Yemeni Leader Agrees to Go to Saudi Arabia for Treatment YEMEN-articleInline
Yemen's President Ali Abdullah Saleh

Analysts fear that a sudden departure by Mr. Saleh, after 33 years in power, would create even deeper chaos in Yemen, where the government has already lost control of some outlying provinces and Al Qaeda and other jihadists have appeared to exploit the political turmoil to move more freely. Saudi officials, who spoke on the condition of anonymity, said Mr. Saleh’s condition had worsened overnight and he had agreed to treatment in Riyadh, but they were not sure if his plane had yet left Sana. Yemen’s official news agency denied on Saturday that he had left the country. If he leaves, Mr. Saleh might have trouble returning to his country, some analysts said, given the violent struggle with powerful tribal rivals now under way in Yemen and the tremendous pressure he has faced at home and from abroad to step down. If he were to exit the political scene without a clear plan for political transition — such as the one Persian Gulf mediators have struggled to arrange in recent months — Yemen’s opposition factions might fight among themselves. Yemen’s sudden political vacuum puts tremendous pressure on Saudi Arabia, Yemen’s powerful neighbor and patron, which arranged a cease-fire late Friday with the tribal militia Mr. Saleh blamed for the attack on the palace earlier in the day, Yemeni officials said. Saudi Arabia has long played the role of kingmaker for its smaller, and infinitely poorer, neighbor. But Saudi leaders have seemed deeply unsure
about how to handle Yemen in recent months, as they struggle to calm the revolutionary energies across the region while trying to ease Mr. Saleh out of power. Six other high-ranking Yemeni officials who were wounded in the attack
were flown to Riyadh Saturday, Yemen’s official news agency reported,
including the prime minister. Government spokesmen had insisted that the president’s wounds were minor. The attack took place midday Friday, when what appeared to be a rocket or mortar shell struck a mosque in the presidential compound where Mr.
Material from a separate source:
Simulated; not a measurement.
{"formula": "Li8Ta2O9", "space_group": "P-1", "property": "band gap", "method": {"name": "HSE06, without phonons or spin–orbit coupling, but for the values that name the coupling", "program": "dft"}, "notes": ["The change that spin–orbit coupling makes to the gap is from HSE06 made self-consistent with it.", "Coordinates of k are in the reciprocal axes of the conventional cell."], "structure": {"cell": {"a": 5.846, "b": 8.753, "c": 15.172, "alpha": 87.21, "beta": 79.21, "gamma": 70.63}, "sites": [["Li", "2i", 0.0259, 0.1259, 0.0415], ["Li", "2i", 0.0695, 0.6217, 0.4637], ["Li", "2i", 0.0909, 0.878, 0.7354], ["Li", "2i", 0.0976, 0.4095, 0.1404], ["Li", "2i", 0.1726, 0.6242, 0.237], ["Li", "2i", 0.1753, 0.8704, 0.5369], ["Li", "2i", 0.2061, 0.3729, 0.9603], ["Li", "2i", 0.242, 0.9095, 0.3479], ["Li", "2i", 0.287, 0.6269, 0.0493], ["Li", "2i", 0.2897, 0.3757, 0.764], ["Li", "2i", 0.3292, 0.1295, 0.4459], ["Li", "2i", 0.3716, 0.8388, 0.1587], ["Li", "2i", 0.4188, 0.379, 0.5219], ["Li", "2i", 0.4405, 0.877, 0.9794], ["Li", "2i", 0.4481, 0.1237, 0.2623], ["Li", "2i", 0.4727, 0.6602, 0.6468], ["Ta", "2i", 0.0077, 0.375, 0.3487], ["Ta", "2i", 0.1403, 0.1231, 0.8558], ["Ta", "2i", 0.2427, 0.129, 0.6391], ["Ta", "2i", 0.391, 0.6254, 0.8543], ["O", "2i", 0.0223, 0.355, 0.857], ["O", "2i", 0.0361, 0.1384, 0.5549], ["O", "2i", 0.0408, 0.874, 0.2524], ["O", "2i", 0.1021, 0.3766, 0.6591], ["O", "2i", 0.1005, 0.6351, 0.9401], ["O", "2i", 0.1304, 0.1434, 0.3433], ["O", "2i", 0.1459, 0.8889, 0.0632], ["O", "2i", 0.194, 0.6238, 0.7496], ["O", "2i", 0.205, 0.3852, 0.4359], ["O", "2i", 0.2641, 0.8733, 0.8414], ["O", "2i", 0.277, 0.6128, 0.5605], ["O", "2i", 0.3088, 0.3724, 0.247], ["O", "2i", 0.3413, 0.1117, 0.9426], ["O", "2i", 0.3591, 0.8968, 0.6425], ["O", "2i", 0.4217, 0.1255, 0.7501], ["O", "2i", 0.4231, 0.3627, 0.0569], ["O", "2i", 0.4753, 0.8556, 0.441], ["O", "2i", 0.4886, 0.6056, 0.1559]], "relaxed_in": "r²SCAN", "starting_structure": "a guess, made by putting other elements into another crystal's structure, and relaxing or resizing it with learned potentials"}, "values": {"band_gap_eV": 5.59, "gap_type": "indirect, but nearly direct", "valence_top_at": "zone-boundary point k = (0, 0, 0.5)", "conduction_bottom_at": "Γ", "least_direct_gap_eV": 5.6, "least_direct_gap_at": "Γ", "band_gap_with_spin_orbit_eV": 5.57, "gap_type_with_spin_orbit": "direct, or nearly so", "least_direct_gap_with_spin_orbit_eV": 5.57}, "ground_state": {"method": "r²SCAN", "program": "dft", "energy_above_hull_meV_per_atom": 0, "band_gap_eV": 4.51, "band_gap_with_spin_orbit_eV": 4.48, "magnetic_order": "none"}, "notes_on_the_results": {"notes": ["At their nearest, the two edges' k-points lie 0.21 Å⁻¹ apart."], "on_the_method": {"known_error": "In our tests on 35 oxides of early transition metals to which it gave over 4 eV, HSE06's gap was always wider than the measured one, mostly an edge of absorption, by 1.0 eV on average."}}, "run_times": {"this_property": ["HSE06 single point with band energies (76 atoms, 12 k-points, bands at 9 k-points): 80 s on 32 vCPUs (AMD EPYC).", "HSE06 single point with band energies (76 atoms, 6 k-points, bands at 2 k-points): 64 s on 16 vCPUs (AMD EPYC).", "HSE06+SOC single point with band energies (76 atoms, 6 k-points, bands at 2 k-points): 13 min on 32 vCPUs (Intel Xeon).", "Together these used 7.8 vCPU-hours."]}}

Saleh and other high-ranking officials were praying. Mr. Saleh delivered a speech hours later, in which he blamed the Ahmar brothers, whose tribal militia has been fighting the government in the capital, Sana, for two weeks. Soon afterward, government forces began firing rocket-propelled grenades and mortar shells on the house of Hamidh al-Ahmar, the Ahmar family’s political standard-bearer. A spokesman for Mr. Ahmar said that 19 people were killed in the attacks on his house. The Ahmars have denied any responsibility for the attack on the presidential compound. The shelling ebbed later in the day, after Saudi officials arranged a cease-fire, according to spokesmen from the Yemeni government and the
Ahmar family. “The public in Sana are overburdened over what has happened in the last week,” said Ahmed Sofan, a ruling party spokesman. “There is a cease-fire and I hope it will last.” Sadeq al-Ahmar, the eldest of Ahmar brothers, confirmed that the Saudis had arranged the cease-fire, and said he would respect it. But he added that the government had not followed through on its promises to remove security forces from the area surrounding the Ahmar compound in the
Hasaba neighborhood in northern Sana, where the fighting has been concentrated in the past two weeks. And on Saturday night, the boom of artillery fire could be heard again in the neighborhood, suggesting the cease-fire might be unraveling.
The fierce street-to-street fighting between the militia and the government had left at least 130 people dead, raising fears that more tribes could become involved and trigger a bloodier conflict.